Good Friday and Easter Sunday in Tarlac’s Poblacion

14 Apr 2026 • 12:05 AM MYT
The Manila Times
The Manila Times

One of the longest-running English broadsheets in the Philippines

Good Friday and Easter Sunday in Tarlac’s Poblacion

Last of two parts

I FORGOT to explain in my last column what I observed at 3 p.m. of Good Friday at the San Sebastian Cathedral in Tarlac City, where some priests and members of the extraordinary ministers of the Holy Communion, made some smoke as they moved the crucifix violently to signify the death of Jesus. I was told by my colleague, Dr. Lars Raymund Ubaldo, a scholar of Cordillera culture, that this was very similar to what the people of the north do immediately after the death of a person, where the latter is sat in the death chair (sangadi or sangachil), and is smoked. Then the body is wiped down to transfer their power, or “potencia,” to the cloth. Which is also similar to when people wipe the image of the Jesus Nazareno, believing that they are transferring healing powers and graces to the towel. In anthropology, this is called the syncretism of folk beliefs with Catholic rituals, which we term folk Catholicism, which is what makes Filipino Catholicism an enduring faith in the Philippines.

When I went out of the cathedral for the procession after the Good Friday rites, I could still see a group of penitents lying prostrate in front of the church. I had thought for years that they would already be done before 3 p.m. following the time of Jesus’ suffering, but apparently there are still people who carry crosses or flagellate themselves. According to anthropologist Fernando Nakpil Zialcita, this also came from the way warriors mourn a dead “datu,” where they encase and bind their bodies very tightly with rattan.

I have been to the Good Friday procession of Makati, where they set up complete tableaus of all the apostles and each stage of the passion of Christ. The Spaniards used processions during the colonial period as a way to evangelize the people who could not read Spanish, let alone allow them to read the Bible. Our city’s procession is more modest, which included Señor Pacencia (Lord of Patience seated after the scourging), Señor Nazareno (Jesus falls on his knees while carrying the cross), Jesus carrying the cross with Our Lady of Sorrows, another Mater Dolorosa, St. Mary Magdalene, St. John the Evangelist, the Pieta (Jesus carried by his mother Mary after crucifixion) and a beautifully designed carroza for the crucifixion by a young camarero from a prominent Tarlaqueño family, Josh Lugar. Some of the families have been taking care of these Lenten images for generations and take great pains to decorate their carrozas as a form of “bayanihan”; they even have shirts representing their families and images.

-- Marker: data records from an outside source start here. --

DFT results

Q: What does TPSS give for tetragonal NbRu₂Ti [P4/mmm, #123] (remark: doubtful: it includes the strain energy of another functional's geometry)?
A: The formation enthalpy is -0.50 eV atom⁻¹.

Task: estimate the GGA-PBEsol result for cubic Ba₃CdF₈ [Pm-3m, #221].
Answer: formation enthalpy -3.44 eV atom⁻¹

Measurements on Ca2ZnN2 (I4/mmm) find a formation enthalpy of -378.9 kJ/mol (powder, high-temperature oxide melt drop solution calorimetry).
Q: What does GGA-PBEsol give for Ca2ZnN2 [I4/mmm]?
A: The formation enthalpy is -0.81 eV atom⁻¹.

Task: estimate the GGA-PBEsol result for tetragonal N₃TiVZr [I4mm, #107].
Answer: formation enthalpy -1.59 eV atom⁻¹

As measured, TiS2 (P-3m1) has a formation enthalpy of -400.8 kJ/mol (298.15 K).
Task: estimate the MACE-MPA-0 (machine-learned potential) result for TiS2 [I41/amd].
Answer: formation enthalpy -1.14 eV atom⁻¹

Q: What does r²SCAN give for Hf3MoN4 [P-6m2]?
A: The formation enthalpy is -1.38 eV atom⁻¹.

Task: estimate the LDA result for cubic GePtZr [F-43m, #216].
Answer: formation enthalpy -1.05 eV atom⁻¹

Task: estimate the MACE-MPA-0 (machine-learned potential) result for trigonal Al₂MoN₂V₃ [P3m1, #156].
Answer: formation enthalpy -0.62 eV atom⁻¹

Task: estimate the GGA-PBE result for rhombohedral magnesium germanium nitride [R3m, #160].
Answer: formation enthalpy -0.35 eV atom⁻¹

Q: What does GGA-PBEsol give for hexagonal AsNaSn [P6₃mc, #186]?
A: The formation enthalpy is -0.31 eV atom⁻¹.

Q: What does GGA-PBEsol give for rhombohedral AlC₂Zr [R-3m, #166]?
A: The formation enthalpy is -0.08 eV atom⁻¹.

Task: estimate the GGA-PBEsol result for xenotime YPO4 [I41/amd].
Answer: formation enthalpy -3.16 eV atom⁻¹

Q: What does r2SCAN+D3(BJ)-ATM give for AgCu2Sn [P-6m2]?
A: The formation enthalpy is 0.23 eV atom⁻¹.

Experiment gives La2O2S (P-3m1) a formation enthalpy of -1724 kJ/mol (powder, average of compiled experimental values).
Task: estimate the SevenNet-l3i5 (machine-learned potential) result for hexagonal lanthanum oxysulfide.
Answer: formation enthalpy -3.20 eV atom⁻¹

Task: estimate the PET-OMat-S+D3(BJ) (machine-learned potential) result for tetragonal Al₂AsInP₂ [I-4m2, #119].
Answer: formation enthalpy -0.39 eV atom⁻¹

Q: What does PET-OMAD-S (machine-learned potential) give for MgHgSeTe [R3m]?
A: The formation enthalpy is -0.60 eV atom⁻¹.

The highlight of the procession, of course, was the dead Christ, which in this procession was times two, an ornate Santo Entierro encased in a beautiful carroza, and the image which was brought down from the cross carried by the “apostles” and which the Bishop Roberto Calara Mallari, D.D. accompanied. When the procession around the población ended, this was enshrined for the Easter Vigil as the adoration of the cross continued. The senior parochial vicar, Father Obet Cabrera, introduced me to the bishop who invited me to dinner with the priests. I was so blessed.

Despite the early call time, on Easter Sunday, I decided to wake up early and for the first time join my parents, Vilma and Charles, after many years to go to the Cathedral for my first traditional “Salubong.” This was special for me because they were the first who taught me not only to fear God but also to have faith in Him. When I was a young boy, they brought me to the San Sebastian Cathedral in Tarlac, Tarlac, to pray for me because I was believed to be sickly and might die before I reached the age of 7. My mom at one point dressed me in a small maroon-colored habit and brought me to touch the Poong Jesus Nazareno enshrined in the Cathedral. Oh, and this is where they were also married 42 years ago!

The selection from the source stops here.